This year’s top talent: Duan Linxi
This year China’s TV audience chose Duan Linxi – an androgynous-looking musician from Yunnan – as their ‘Happy Girl’.
Hundreds of millions tuned in to watch this year’s season finale of Happy Girl – China’s version of American Idol.
But future Happy Girl may see their hopes of stardom quashed. The State Administration of Radio, Film and Television (SARFT), China’s main broadcast regulator, has told Hunan Satellite TV, the show’s producers, that it is pulling the plug.
The reason? The series had exceeded a 90-minute episode limit on televised talent competitions, which government mandarins have variously described as “vulgar,” “manipulative” and “poison for our youth.”
(And Simon Cowell isn’t even involved in the franchise).
According to the Shenzhen Daily, authorities first started targeting talent shows three years ago, restricting their broadcast time to two hours a day, and banning them during primetime. Happy Girl – which starts at 10.30pm – has been accused of consistently flouting the rules. For instance, the show cited by SARFT in its shutdown directive lasted about 90 minutes longer than the cap, reports China Daily.
“The administration did set a telecast time limit in 2007, but in later approval documents it did not mention the limitation, so we did not attach enough attention to the time at first,” an executive at Hunan Satellite TV told the newspaper.
“Later we received a verbal warning from the administration and immediately adjusted the telecast time. But in later programmes, there were cases where we exceeded [the time] by several minutes.”
But critics detect other motives in the SARFT action.
Foremost is speculation that the authorities have grown uncomfortable with the voting that goes on in many of the show formats. In fact, mobile phone users were barred from selecting their favourite contestants via text message four years ago, forcing producers to limit audience participation largely to those inside the studio.
“This is clearly political! Do you know the implication of Happy Girl’ format? The show is one of the first to imitate the democratic election system. Once the public becomes aware of that, the government will not be able to suppress it,” one netizen wrote on his weibo.
Shutting down Happy Girl is bad news for Hunan TV. Despite losing viewers in each of its last three years, the franchise is still the top-rated series on Chinese television, generating lucrative returns through brand extensions, marketing arrangements and licensing fees.
Legal Evening News reckons Hunan TV makes about Rmb170 million annually from the show.

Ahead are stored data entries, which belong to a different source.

{"formula": "NaInSe2", "sg": "R-3m", "xc": "revPBE+D3", "V/N [Å³ per atom]": 23.2, "observed": "volume 23.79 Å³/atom (diffraction)"}
{"formula": "chalcopyrite AlCuS2", "xc": "r2SCAN", "bulk modulus B [GPa]": 88, "observed": "bulk modulus 94 GPa (chalcopyrite)"}
{"formula": "tetragonal Cr5Si3", "xc": "optB86b-vdW", "net spin moment [Bohr magnetons per atom]": 0.00}
{"formula": "β-CrK2O4", "xc": "PET-OMATPES (a learned potential that was trained on r2SCAN), at its own relaxed structure and not DFT's", "V/N [Å³ per atom]": 16.5, "observed": "volume 16.84 Å³/atom (diffraction)"}
{"formula": "MnSiO3", "sg": "P21/c", "xc": "LAK", "V/N [Å³ per atom]": 11.7, "observed": "volume 11.39 Å³/atom (diffraction)"}
{"formula": "tetragonal scheelite BiO4V", "sg": "I41/a", "xc": "B3LYP", "lattice constant a [angstrom]": 5.160, "length of lattice vector c [angstrom]": 11.781, "observed": "a = 5.147, c = 11.722 Å (tetragonal scheelite type)"}
{"formula": "CaGeO3 perovskite", "sg": "Pnma", "xc": "PBEsol", "elastic tensor component C33 [GPa]": 316, "elastic tensor component C44 [GPa]": 118, "elastic tensor component C66 [GPa]": 136}
{"formula": "Sr2Co2O5 (strontium cobalt oxide)", "sg": "Ima2", "xc": "rev-vdW-DF2", "lattice constant a [angstrom]": 16.232, "unit cell dimension b [angstrom]": 5.394, "length of lattice vector c [angstrom]": 5.325, "observed": "a = 5.47, b = 5.574, c = 15.745 Å (brownmillerite, on the paper's own axes)"}
{"formula": "2-MnP4", "xc": "vdW-DF2", "Mn spin moment [Bohr magnetons]": 0.00}
{"formula": "W5B21", "sg": "P63/m", "xc": "r2SCAN+D4", "lattice constant a [angstrom]": 8.949, "length of lattice vector c [angstrom]": 6.329}
{"formula": "OsTe2", "sg": "Pa-3", "xc": "BLYP", "enthalpy of formation [eV per atom]": 0.06}
{"formula": "skutterudite As3Rh", "xc": "rev-vdW-DF2", "computed bandgap [eV]": 0.00}
{"formula": "double perovskite Cl6Cs2FeNa", "xc": "PBE+U", "remark": "the highest of several", "longitudinal-optical (LO) phonon frequency at the Brillouin zone center [1/cm]": 274}
{"formula": "pyrope (Al2Mg3O12Si3)", "xc": "r2SCAN", "lattice constant a [angstrom]": 11.444, "observed": "a = 11.459 Å (pyrope)"}
{"formula": "CsCl-type CsI", "sg": "Pm-3m", "xc": "MS2", "V/N [Å³ per atom]": 48.9, "observed": "volume 47.62 Å³/atom (diffraction)"}
{"formula": "rocksalt CTh", "xc": "rVV10", "enthalpy of formation [eV per atom]": -0.30, "observed": "formation enthalpy -29.6 kcal/mol (298.15 K, combustion calorimetry)"}
{"formula": "tetragonal InSe2Tl", "sg": "I4/mcm", "xc": "revPBE+D3", "elastic tensor component C33 [GPa]": 78.5, "elastic tensor component C44 [GPa]": 15.2, "elastic tensor component C66 [GPa]": 13.9, "observed": "C33 83.54 GPa (single crystal, ultrasonic pulse-echo overlap), C44 11.88 GPa (single crystal, ultrasonic pulse-echo overlap), C66 11.24 GPa (single crystal, ultrasonic pulse-echo overlap)"}
{"formula": "rutile MnF2", "sg": "P42/mnm", "xc": "LDA", "longitudinal elastic wave velocity [km s⁻¹]": 5.85, "shear-wave speed [km s⁻¹]": 2.54, "θ_Debye [K]": 358, "observed": "longitudinal speed of sound 5.71 km/s (rutile, polycrystal), transverse speed of sound 2.841 km/s (rutile, 300 K, Hill average of single-crystal constants, pulse ultrasonic), Debye temperature 397.6 K (rutile, 298 K, from elastic constants, from Hill average sound velocities at room temperature, resonance)"}
{"formula": "filled skutterudite CeFe4P12", "sg": "Im-3", "xc": "PBE0", "V/N [Å³ per atom]": 13.6}
{"formula": "BaZnF4 (barium zinc fluoride)", "sg": "Cmc21", "xc": "MS2", "bulk modulus B [GPa]": 59}
{"formula": "rock-salt TmTe", "sg": "Fm-3m", "case": "4f electrons in the valence", "xc": "PBE0", "computed minimum direct band gap [eV]": 1.48, "observed": "band gap 0.3 eV (approximate value)"}
{"formula": "orthorhombic perovskite InLaO3", "xc": "PBEsol", "enthalpy of formation [eV per atom]": -2.58}
{"formula": "Ca2Fe2O5 (calcium iron oxide)", "sg": "Pnma", "xc": "r2SCANh", "enthalpy of formation [eV per atom]": -2.50, "observed": "formation enthalpy -511.3 kcal/mol, or -2.4636 eV/atom (298 K)"}
{"formula": "rocksalt OSr", "sg": "Fm-3m", "xc": "B3LYP", "enthalpy of formation [eV per atom]": -2.99, "observed": "formation enthalpy -3.13 eV/atom (cubic)"}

That may also explain SARFT’s clampdown. Analysts say Hunan TV – well-known for producing entertaining and rowdy programming – has increasingly upstaged CCTV, the leading state-run broadcaster.
“It’s obvious that the regulators are trying to safeguard the commercial interest of CCTV by eliminating its competition,” says Zhan Jiang, a journalism professor at Beijing Foreign Studies University.
Perhaps Hunan should consider itself lucky. Last week SARFT ordered the total shutdown of another channel – Shijiazhuang TV in Hebei – for a month after one of its programmes came under fire for faking family conflicts.
The order came in response to a segment on talk show Emotion Code, which purported to depict angry, real-life scenes between father and son.
At one point, the son treats his father disrespectfully, berating him and threatening to take him to court.
But according to the regulators, the entire scene was scripted, and the participants paid for their performances. SARFT held the channel responsible for “misleading the public and tainting the image of radio and TV”.
In the past, SARFT has punished individual shows for various transgressions, often complaining about supposedly lewd content. But shutting down an entire television station for a month is one of the harshest penalties to date.
SARFT also displays a shortage of patience when it comes to the science fiction genre. Back in April, for instance, it decided to ban all time-travel dramas. The ruling still seems bizarre, but the censors maintained that the shows “casually make up myths, have monstrous and weird plots, use absurd tactics, and even promote feudalism, superstition, fatalism and reincarnation.”